But the testimony jurors must use to recommend the death penalty for Lebron is about him -- whether he was cold and calculated during the kidnap, rape, and murder of Angel.
Jurors also heard a detective recount his question to Lebron after his arrest.
"'How did it feel to kill the young lady?'" said Det. Armando Sarabia. "He says, 'I felt like a king.'"
Lebron's attorneys gave the jury mitigating factors. His sister who demonstrated how he walked after a childhood car crash and a defense hired psychologist said a brain injury at the time of the crash changed Lebron.

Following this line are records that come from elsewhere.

DFT results

Crystal; System; Functional; Remark; Result
Si₄O₅N₂-on-silicon system with (001) substrate orientation; "N atom (bonded to 1 H at 1.03 Å and 3 Si at 1.78 to 1.84 Å; bonded to the added H; 4.0 Å into the amorphous Si4O5N2 from the interface) at interstitial H (charge +1; 4.9 Å into the amorphous Si4O5N2 from the interface) in a stack"; PBEsol ΔSCF on HSE06 geometries; "atoms' shifts narrowly missed their lab check; one small model of the interface"; "core-level N 1s binding-energy shift (relative to the same atom without the defect) 3.04 eV; initial-state part of the N 1s shift (relative to the same atom without the defect) 2.93 eV; final-state (screening) part of the N 1s shift (relative to the same atom without the defect) 0.11 eV"
gas-phase reaction TeMe(OiPr) → TeMe + OiPr; -; ωB97M-V//PBE0-D3(BJ); "not checked against measurements; spin-orbit coupling is treated only roughly"; "bond dissociation enthalpy at 298 K 211.6 kJ/mol; Gibbs energy of reaction at 298 K and 1 bar 163 kJ/mol; Gibbs energy of reaction at 500 K and 1 bar 128 kJ/mol; Gibbs energy of reaction at 700 K and 1 bar 93 kJ/mol"
a-SiO₂ with OH coverage of 4.1 nm⁻²; "C atom (in C6H20AlN3; bonded to 3 H and N; C-N 1.45 Å; one of 2 alike) of reacted Al(NMe2)3 (turned into C6H20AlN3 (with H2 from the slab, on O)), at a coverage of 0.69/nm²"; r2SCAN on r2SCAN+rVV10 geometries; "one small patch, and a learned potential made the glass; the surface is metastable, as it has a lower form; other products may be lower"; "Bader charge of C (ground state) 0.34 e; Bader charge of C (with the core hole, counting its charge) -0.74 e; adsorbate's gain of Bader electrons with the core hole (which overstates the charge transfer) 0.05; range of the initial-state C 1s shifts over the like atoms (highest less lowest) 0.37 eV"
TiN(111), with a full layer of O in the places of the next N, and H on one O in three versus amorphous SiO2 with 4.1 OH per nm²; "initial uptake of tricarbonyl(trimethylenemethane)ruthenium after the inhibitor butylphosphonic acid (100 Pa; a layer with a one-molecule gap in each cell wherever it stays), precursor at 10 Pa"; transition-state theory on r2SCAN+rVV10 (no better than guessing on published processes); "this method missed its lab check on sticking probabilities; first steps on ideal surfaces, not a film's selectivity; one patch of a glass that a learned potential made; the limits are for a further step that takes 1 s or no time; the reference surface relaxed to a lower form; the slab has a lower form; this approach missed its lab check on selectivity; uptake on SiO2 may be too high; uptake on oxidised TiN is rough"; "lower limit of log10 of the uptake rate on oxidised TiN over that on SiO2 (350 °C) 1.2; upper limit of log10 of the uptake rate on oxidised TiN over that on SiO2 (350 °C) 2.8"
pseudomorphic Cu film on the bare cubic TaN(100) surface; θ = 1 ML; r2SCAN+rVV10; "depends on the slab's thickness, as the crystal is unstable; includes a change of the substrate itself; a soft, vacancy-free slab, unlike the real crystal; the slab's layers can slide, which moves energies by 0.2 eV"; "work function 4.69 eV; shortest distance from the first layer to substrate N 2.22 Å; Bader charge per atom of the first layer -0.12 e; magnitude of the top layer's Hirshfeld spin moment per atom 0.00 μB; top layer's d-band centre relative to the Fermi level -2.29 eV"
bare molybdenum(110); bis(tert-butylimido)bis(dimethylamido)molybdenum adsorbed, surface cell area 1.54 nm²; RPBE//r2SCAN+rVV10; not checked against measurements; molecular adsorption energy (negative if bound) -0.41 eV
amorphous mixed oxide of indium, gallium and zinc in the atomic proportions 4:2:3; "In atom (bonded to 5 O; 3.13 Å from the defect) at interstitial H (charge -1; as H on metal; nearest metals Zn at 1.6 Å, In at 1.9 Å, In at 2.4 Å, In at 3.1 Å and In at 3.2 Å)"; HSE06 on r2SCAN geometries; "such values missed their lab check, which had only other elements; a learned potential made the glass; usually not the lowest form at this charge; includes a lasting rearrangement of the glass"; quadrupole coupling C_Q of ¹¹⁵In 143 MHz
reaction Al(CH3)3* → Al(CH3)2* + CH3* on Al/Sc-terminated Al3Sc(111) precovered with 8.6 Cl per nm²; supercell area of 1.16 nm²; optB88-vdW//rev-vdW-DF2; the same calculation in rev-vdW-DF2 missed its lab check on clean surfaces' barriers; "activation barrier from the adsorbed reactant 1.18 eV; energy of the transition state relative to the gas-phase reactant 0.50 eV"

"As a result, he changed cognitively, meaning he behaved differently," said psychologist Robert Ouaou.
The jury's recommendation doesn't have to be unanimous.
According to investigators, Angel was 18-years-old in the spring of 2002 when she was out celebrating an anniversary with Nelson Portobanco, her boyfriend at the time, on South Beach when five people kidnapped them and forced them into their truck at gunpoint.
As they rode north to Orlando where the defendants came from, Angel was repeatedly raped and Nelson was beaten, said prosecutors. Police said Portobanco was eventually thrown out of the truck along I-95 and left for dead.
The five are accused of killing Angel execution-style at the side of I-95 near Boca Raton to keep her from identifying them. Police said Lebron, now 33, was the gunman.
Prior to Lebron's conviction, three of the five defendants had already been convicted. Two were sentenced to life in prison; one is awaiting a second sentencing hearing because his death penalty sentence was overturned.